* [Task goal]: Looking at the data below, state how many lines contain "biaxially". No other words are wanted.
####
{"compound": "monoclinic AgGa4InSSe4Te3", "space_group": "#8", "method": "B3LYP", "remark": "doubtful: it includes the strain energy of another functional's geometry", "energy of mixing from AgInGa4S4Se4 and AgInGa4Te4Se4 in the P-42m structure [meV/atom]": 3.032}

First-principles data

3C-SiC [F-43m], interstitial Al, charge +3, no free-carrier scattering, 1e20 defects/cm³ by HSE06 (partly with r2SCAN force constants) + T-matrix and Boltzmann transport (remark: the same calculation in r2SCAN missed its lab check on dopants that give free carriers; the defect's scattering is probably a little low; may not be converged in the phonon mesh) -> phonon thermal conductivity at 200 K 475 W m⁻¹ K⁻¹, phonon thermal conductivity at 400 K 220 W m⁻¹ K⁻¹, phonon thermal conductivity at 600 K 149 W m⁻¹ K⁻¹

Simulation summary

## Nb [Im-3m], -0.8% biaxial strain in the (110) plane
HSE06 results
V/N: 17.8 Å³ per atom
experiment: unstrained Nb (Im-3m): volume 18.56 Å³/atom (diffraction)

## Rb2ScAlF4Cl4 [I4/mmm]
PET-MAD-S 1.6 (machine-learned potential) results
V/N: 21.1 Å³ per atom

## CaCN2 [P63/mmc]
r2SCAN results
V/N: 14.6 Å³ per atom
experiment: CaCN2 (R-3m): volume 14.54 Å³/atom (diffraction)

## Ag₄Mg₂Sr [I4/mmm], ε_[110] = +1%, uniaxial
PBEsol results
V/N: 20.7 Å³ per atom

## Al₂Au₂Ba [C2/m], under 0.5 GPa pressure
MS2 results
V/N: 22.8 Å³ per atom

## HfN₈Si₅ [I-4]
vdW-DF3-opt2 results
V/N: 10.6 Å³ per atom

## stannite Cu₂GeSe₄Zn
PET-OMAD-S (machine-learned potential) results
V/N: 21.4 Å³ per atom
experiment: volume 21.73 Å³/atom (diffraction)

## Al₄As₄GaSb [I-4m2]
GFN1-xTB (tight binding) results
V/N: 22.9 Å³ per atom

## bixbyite In2O3 [Ia-3]
SevenNet-l3i5 (machine-learned potential) results
V/N: 13.7 Å³ per atom
experiment: volume 12.94 Å³/atom (diffraction)

## BiNNiO [P4/nmm], under 6 GPa pressure
N12 results
V/N: 12.5 Å³ per atom

## In₃LaMgPt [Pmma], biaxially strained by -4.5% in the (001) plane
r2SCAN results
V/N: 22.1 Å³ per atom

## GaLaO₃ [Pm-3m]
MACE-MPA-0 (machine-learned potential) results
V/N: 12.0 Å³ per atom
experiment: GaLaO3 (Pnma): volume 11.78 Å³/atom (diffraction)

## CrIr₇ [Fm-3m], biaxially strained by +1.5% in the (111) plane
r2SCAN results
V/N: 14.4 Å³ per atom

## Cu₃MnNiPd₄ [Fmm2], under 6 GPa pressure
MACE-MPA-0 (machine-learned potential) results
V/N: 13.2 Å³ per atom

## Ta4ReWMnFe [Pmm2]
PBEsol results
V/N: 15.1 Å³ per atom

## AlCuRu₂ [P4/mmm]
PET-OMat-S (machine-learned potential) results
V/N: 13.2 Å³ per atom

## Ag₂Al₆MoNi [Amm2], ε_[100] = -1%, uniaxial
r2SCAN results
V/N: 14.8 Å³ per atom

## SrPd2O6 [P-31m]
PBEsol results
V/N: 13.7 Å³ per atom

## CO2 [P42/mnm], at 6 GPa
rVV10 results
V/N: 10.7 Å³ per atom
experiment: CO2 (Pa-3) at ambient pressure: volume 14.82 Å³/atom (150 K, diffraction)

## Ba₂IrO₄ [I4/mmm]
PBEsol results
V/N: 14.9 Å³ per atom

## CuPb₄Se₂Te₃ [I4mm]
PBEsol results
V/N: 28.6 Å³ per atom

## STi₂Zr [Cmcm]
HSE06 results
V/N: 16.1 Å³ per atom

## As₄MgSe₈ [C2/m]
rev-vdW-DF2 results
V/N: 25.1 Å³ per atom

## C₆H₁₈SSi₂ [C2/c], under 2 GPa pressure
r²SCAN+rVV10 results
V/N: 8.4 Å³ per atom
experiment: C6H18SSi2 (C2/c) at ambient pressure: volume 10.43 Å³/atom (100 K, diffraction)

* clean tungsten (110) surface, reaction MoOCl4 → MoOCl3* + Cl* at a full inhibitor layer of 3-hexyne (bound by hexyne → C6H9* + ½ H2; 3.4 per nm²), 1.48 nm² cell: r²SCAN+rVV10 (remark: its electronic state is in doubt) Bader charge of the reacting W atom at the transition state 0.33 e, Bader charge of the reacting Mo atom at the transition state 2.17 e, Bader charge of the reacting Cl atom at the transition state -0.66 e
* amorphous WO$_{3}$, OH coverage 4.1 nm⁻² (native WOx model), reaction Hf(MeCp)2Me2 → Hf(MeCp)2Me* + Me* (Hf(MeCp)2Me2 = dimethylbis(methylcyclopentadienyl)hafnium), 1.46 nm² cell: r²SCAN+rVV10 (remark: one patch of a glass that a learned potential made) Bader charge of the reacting W atom at the transition state 3.00 e, Bader charge of the reacting O atom at the transition state -1.01 e, Bader charge of the reacting Hf atom at the transition state 2.21 e, Bader charge of the reacting C atom at the transition state -0.47 e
Compound	Space group	Functional	Remark	Result	lab value
Mn$_2$Rh$_4$SnGe	P4/nmm	r2SCAN meta-GGA	-	largest local moment 4.00 μB; μ$_{0M}$ 1.01 T; modulus of the electron spin polarization P(E$_F$) 70 %; energy gain of the FM state over the most stable alternative spin configuration 11.1 meV per magnetic atom	-
Sr$_2$PdWO$_6$	P2$_1$/c	r2SCAN meta-GGA	-	largest local moment 1.24 μB; μ$_{0M}$ 0.00 T; energy gain of the FM state over the most stable alternative spin configuration -77 meV per magnetic atom	-
MnBr	C2/m	r2SCAN+U	-	largest local moment 4.52 μB; μ$_{0M}$ 0.00 T	-
Li$_2$MgCo$_3$O$_8$	C2/m	r2SCAN+U	the magnetic order is undecided	largest local moment 1.02 μB; μ$_{0M}$ 0.09 T; energy gain of the FM state over the most stable alternative spin configuration -3 meV per magnetic atom	-
AgCoF$_3$	C2/c	r2SCAN+U	-	largest local moment 2.63 μB; μ$_{0M}$ 0.00 T; energy gain of the FM state over the most stable alternative spin configuration -34 meV per magnetic atom	-
NaMnF3	Imma	r2SCAN meta-GGA	-	largest local moment 4.20 μB; μ$_{0M}$ 0.00 T; energy gain of the FM state over the most stable alternative spin configuration -39 meV per magnetic atom	-
NaFe$_4$S$_4$	Cm	r2SCAN+rVV10	-	largest local moment 2.93 μB; μ$_{0M}$ 0.00 T; energy gain of the FM state over the most stable alternative spin configuration -130 meV per magnetic atom	-
CoGeO$_3$	C2/c	r2SCAN+U	-	largest local moment 2.62 μB; μ$_{0M}$ 0.00 T; energy gain of the FM state over the most stable alternative spin configuration -4 meV per magnetic atom	ordered moment = 4.39 μB (single crystal, for Co, 3 K, single-crystal neutron diffraction)
NiFe$_2$F$_8$	C2/m	r2SCAN+U	-	largest local moment 4.03 μB; μ$_{0M}$ 0.68 T; energy gain of the FM state over the most stable alternative spin configuration -45 meV per magnetic atom	-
####
* [Result of this exercise]: 2